Danny R. Rouse pleaded guilty to murder Oct. 30, 2007, in the death of 16-year-old Stephanie Wagner, whose body was found in a Cass County farm field last Nov. 1. She had been strangled and stabbed. (WSBT file photo)

By Tiffany Griffin

LOGANSPORT, Ind. (AP) — A convicted child killer who pleaded guilty to slaying a teenage girl has confessed to two other murders but will not face charges in those deaths, authorities said.

Prosecutors agreed not to press charges against Danny R. Rouse in the shooting deaths of two women in the 1970s as part a plea agreement under which he would be sentenced to life in prison without the possibility of parole for the murder of Stephanie Wagner.

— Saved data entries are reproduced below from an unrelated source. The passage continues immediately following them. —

- methylated a-SiO₂ (SiOCH model) with 2.8 Si-CH₃ and 1.4 OH per nm², reaction Ru(tmm)(CO)3 → Ru(tmm)(CO)2* + CO (Ru(tmm)(CO)3 = tricarbonyl(trimethylenemethane)ruthenium), 1.45 nm² cell, gas at 10 Pa: transition-state theory on rev-vdW-DF2//r2SCAN+rVV10 (remark: this method missed its lab check on sticking probabilities; one patch of a glass that a learned potential made; the slab may have a lower form; with estimated vibrations) log10 of net reaction events per site per second at 150 °C, disregarding competing reactions -15.7, log10 of net reaction events per site per second at 250 °C, disregarding competing reactions -12.8, log10 of net reaction events per site per second at 350 °C, disregarding competing reactions -10.9, log10 of net reaction events per site per second at 450 °C, disregarding competing reactions -9.4
- amorphous Si3N4 with 4.3 NH2 and 4.3 NH per nm², reaction N-H* + MoO2Cl2 → N-MoO2Cl* + HCl at a full inhibitor layer of acetylacetone (enol) (bound by Hacac + NH2* → C5H7O2* + NH3; 3.4 per nm²), 1.16 nm² cell, gas at 10 Pa: transition-state theory on HSE06-D3(BJ)//r2SCAN+rVV10 (remark: not checked against measurements; from a constrained structure, not a true saddle; its edge-sharing tetrahedra may be unusually reactive; one patch of a glass that a learned potential made; the final products' energy is unknown; the slab has a lower form; with estimated vibrations) log10 of net reaction events per site per second at 250 °C, disregarding competing reactions -29.3, log10 of net reaction events per site per second at 400 °C, disregarding competing reactions -22.8, log10 of net reaction events per site per second at 550 °C, disregarding competing reactions -18.7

Simulation summary

Task: estimate the GGA-PBEsol result for trigonal Cd2Zn2Se2TeS in P31m.
Answer: volume per atom 25.5 Å^3/atom

Task: estimate the Stillinger-Weber (force field) result for tetragonal CdHgZn2Te4 in I-4.
Answer: volume per atom 31.0 Å^3/atom

Q: What does PBE+D3(BJ) give for γ-indium(II) selenide in R3m (+0.5% (0001) biaxial strain)?
A: The volume per atom is 29.5 Å^3/atom.

Q: What does PET-OMAD-S+D3(BJ) (machine-learned potential) give for trigonal In3GaSe3S in P3m1 (-2.4% (0001) biaxial strain)?
A: The volume per atom is 24.7 Å^3/atom.

Q: What does PBE+U give for orthorhombic Na4HgCrO5 in Cmcm?
A: The volume per atom is 14.3 Å^3/atom.

Task: estimate the PBE+U result for rhombohedral Ni3In2VO8 in R-3m.
Answer: volume per atom 11.7 Å^3/atom

Q: What does GFN1-xTB (tight binding) give for GaP (gallium monophosphide) (-3% (001) biaxial strain)?
A: The volume per atom is 21.8 Å^3/atom.
In experiments on unstrained GaP (F-43m), the volume is 20.24 Å³/atom (diffraction).

Task: estimate the GGA-PBEsol result for InVCSn in P3m1 (at 1 GPa).
Answer: volume per atom 19.1 Å^3/atom

Q: What does GGA-PBE give for Sr2OCl2 in Cmmm?
A: The volume per atom is 24.7 Å^3/atom.

Q: What does MACE-MPA-0 (machine-learned potential) give for vacancy-ordered double perovskite cesium chlorostannate?
A: The volume per atom is 34.6 Å^3/atom.
When it is measured, the volume is 30.78 Å³/atom (diffraction).

Task: estimate the GFN1-xTB (tight binding) result for GeSi3 in Pm.
Answer: volume per atom 22.5 Å^3/atom

Q: What does GFN1-xTB (tight binding) give for orthorhombic Ga2AlAs3 in Imm2 (+0.75% (001) biaxial strain)?
A: The volume per atom is 23.4 Å^3/atom.

Task: estimate the GGA-PBE result for rhombohedral InGaZnO4 (indium gallium zinc oxide) in R3m.
Answer: volume per atom 12.2 Å^3/atom

Task: estimate the PET-OMat-S (machine-learned potential) result for In2AlP3 in P3m1 (-1% biaxial strain in the (11-20) plane).
Answer: volume per atom 24.1 Å^3/atom

Q: What does PET-OMat-S (machine-learned potential) give for monoclinic In2Si2O7 (indium pyrosilicate) in C2/m?
A: The volume per atom is 12.4 Å^3/atom.
As measured, it has a volume of 11.89 Å³/atom (300 K, diffraction).

Q: What does MACE-MPA-0 (machine-learned potential) give for orthorhombic Cs5Cl3Br2 in Cmmm (under uniaxial strain of +1% in the [010] direction)?
A: The volume per atom is 39.2 Å^3/atom.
Simulation summary

Formula  Space group  Theory  High-frequency dielectric constant ε∞ (r2SCAN)
VNbO5  C2/m  DFT (r2SCAN)  5.56
InLi3P2  I-42d  DFT (r2SCAN)  7.50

Simulation summary

## hexagonal Be(10-10)/tetragonal Ca4As2O(001) interface, coincidence cell 2
r2SCAN+rVV10 results
remark: this method failed a lab check: work of separation
work of separation per unit area: 1.12 J/m^2

## P63/mmc InGaO3(0001) on Fm-3m LuN(100), fit 2
r2SCAN+rVV10 results
work of separation per unit area: 1.42 J/m^2
shortest nearest-neighbor distance across the interface: 1.98 angstrom
interface dipole Δ: 0.562 eV

## fcc Cu(110)/hexagonal MoTe2(0001) interface, coincidence cell 2
r2SCAN+rVV10 results
remark: this method failed a lab check: work of separation
work of separation per unit area: 1.02 J/m^2

## cubic PrH2(110)/cubic TaN(100) interface, coincidence cell 2
r2SCAN+rVV10 results
work of separation per unit area: 1.66 J/m^2
shortest nearest-neighbor distance across the interface: 1.87 angstrom
junction contact potential: -1.25 eV

## R-3 MgTiO3(0001) on R-3 NiTiO3(0001)
r2SCAN+rVV10 results
work of separation per unit area: 2.81 J/m^2
shortest nearest-neighbor distance across the interface: 2.11 angstrom
interface dipole Δ: -0.940 eV

## monoclinic AlGa3N4(010) [wurtzite (11-20)]/rhombohedral Ga2O3(01-12) interface
r2SCAN+rVV10 results
work of separation per unit area: 3.24 J/m^2
shortest nearest-neighbor distance across the interface: 1.82 angstrom
interface dipole Δ: -0.378 eV

## chalcopyrite AgAlTe2(101)/orthorhombic Ca3SiO(100) interface
r2SCAN+rVV10 results
work of separation per unit area: 1.24 J/m^2
shortest nearest-neighbor distance across the interface: 2.47 angstrom
interface dipole Δ: 2.45 eV

## hexagonal ZrB2(10-11)/body-centered cubic Nb(110) interface
r2SCAN+rVV10 results
work of separation per unit area: 4.61 J/m^2
shortest nearest-neighbor distance across the interface: 2.40 angstrom
junction contact potential: -0.484 eV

DFT results

| crystal | symmetry | case | functional | remark | result |
|---|---|---|---|---|---|
| PdNi$_{2}$In | P4/mmm | - | r2SCAN meta-GGA | - | longitudinal sound velocity v$_{l}$ (polycrystalline) 5.021 km s⁻¹; isotropic aggregate V$_{S}$ 2.564 km s⁻¹; θ$_{D}$ from the mean sound velocity 355.8 K |
| Sr$_{4}$N$_{2}$HBr | R$\bar{3}$m | - | LAK | - | electron band mass 0.82 m_0 |
| Ga$_{2}$Al$_{4}$N$_{3}$P$_{3}$ | Cm | ε$_{biax}$ = -1% in the (100) plane | r2SCAN meta-GGA | - | calculated lowest direct band-gap energy E$_{dir}$ 0.717 eV |
| TaMnP | Pnma | - | DFT (PBE) | - | formation energy per atom -0.78 eV per atom |
| ordered Si$_{0.5}$Ge$_{0.375}$Sn$_{0.125}$ | Cmm2 | - | TASK | - | strong-absorption onset (α = 10 μm⁻¹) 2.391 eV; reflectance at 589 nm 36.54 %; n(589 nm) 4.047; n(193 nm) 1.195; absorption index k at 193 nm 2.777 |
| SrHOCl | P6$_{3}$mc | ε$_{biax}$ = +2.25% in the (11$\bar{2}$0) plane | HSE06+BSE | - | ground-state direct-exciton binding energy 0.825 eV; lowest bright exciton energy 5.585 eV; index of refraction at 589 nm (excitons included) 1.759 |
| NbMoC2 | P-6 | - | HSE06 hybrid DFT | - | calculated band gap E$_{g}$ 0.00 eV |
| Mn$_{2}$Ge | P6$_{3}$/mmc | opposite spins on successive (11$\bar{2}$0) layers | r2SCAN meta-GGA | doubtful: it includes the strain energy of another functional's geometry | energy referenced to the solution from a ferromagnetic initial guess 35.29 meV per Mn atom |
formula & space group & method & net magnetic moment [μB per atom] \\
\hline
tetragonal Fe$_{2}$Rh & P4/mmm, no. 123 & r2SCAN & 2.34 \\
GdYPt4Sn2 & P-6m2 & r2SCAN & 0.00 \\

Simulation summary

r²SCAN gives an O atom (neighbours Ga at 1.84 Å (which has 4 O), Zn at 1.88 Å (3 O), In at 2.12 Å (5 O); 2.65 Å from the defect) at interstitial H (charge 0; as H on metal; nearest metals Zn at 1.6 Å, Ga at 3.5 Å, Ga at 4.1 Å, Ga at 4.2 Å and In at 4.4 Å) in low-density non-crystalline InGaZnO4 (mass density 4.75 g/cm³) (remark: a learned potential made the glass; this form is never the stable one in HSE06) a s-projected atomic spin population (PAW sphere) of 0.005 electrons and a l = 1 projected spin population in the atom's PAW augmentation sphere of 0.151 electrons. transition-state theory on ωB97M-V//r²SCAN+rVV10 predicts that the reaction O-H* + Ru(tmm)(CO)3 → O-Ru(CO)3(tmm·H)* (Ru(tmm)(CO)3 = tricarbonyl(trimethylenemethane)ruthenium) at a full inhibitor layer of pivalic acid (bound by tBuCOOH + OH* → C5H9O2* + H2O; 0.7 per nm²) on methylated amorphous SiO2 with 2.8 Si-CH3/nm² and 1.4 OH/nm² (model of SiOCH) (in-plane cell area 1.45 nm², pressure of the gas 10 Pa) (remark: not checked against measurements; one patch of a glass that a learned potential made; the product can fall back, so it assumes a further step that takes 1 s; the slab may have a lower form; with estimated vibrations) has a log10 of the net rate per site in s⁻¹ at 150 °C, for this reaction in the absence of competing ones of -14.0, a log10 of the net rate per site in s⁻¹ at 250 °C, for this reaction in the absence of competing ones of -12.6 and a log10 of the net rate per site in s⁻¹ at 350 °C, for this reaction in the absence of competing ones of -12.8.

Rouse, 52, pleaded guilty this week to killing Wagner, 16, whose body was found strangled and stabbed in a Cass County farm field on Nov. 1, 2006. At the time of her murder, Rouse was on parole from Kansas after serving 26 years of a life sentence for killing a 5-year-old boy in 1979.

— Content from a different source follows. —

Formula, Symmetry, System, Theory, Result, experiment
(110)-oriented Al2CS surface, "I-42d, tetragonal", 8.9 Å slab, HSE, theoretical smallest direct gap 1.853 eV, -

Authorities said Rouse also confessed last week to the murders of Nellie Mikesell and Lela Donnelly Hildebrandt in Fulton County in the mid-1970s.

Mikesell, 72, was shot in the head with a small-caliber rifle while sitting inside her rural home in September 1974. Police determined she was shot from outside and the bullet passed through her living room window.

Hildebrandt, 26, was found dead in her car just off Ind. 17, south of Ind. 110 in October 1975. At first, police thought she had died of a head injury from the accident, but an autopsy revealed she had been shot. The shot, which went through the driver's side window, was fired from 10 feet away, investigators said.

Rouse offered no motive for the shootings, said Fulton County Prosecutor Rick Brown. "They were just spur of the moment killings. He didn't know either of the victims," Brown said.

Brown said Rouse had given authorities details of the case that only the killer would have known.

"In both cases there were details that I found compelling to the point where I have no doubt that he's the one that did it," Brown said.

Fulton County prosecutors made the deal with Rouse to solve two cases that otherwise might have gone unsolved and because of the proposed sentence from the Cass County murder case, Brown said.

"He cooperated in clearing those and admitted having committed them in a setting that we would probably have never been able to prove it otherwise," Brown said. "So, that's why we're not prosecuting him."

Rouse is scheduled to be sentenced in Wagner's murder on Dec. 14.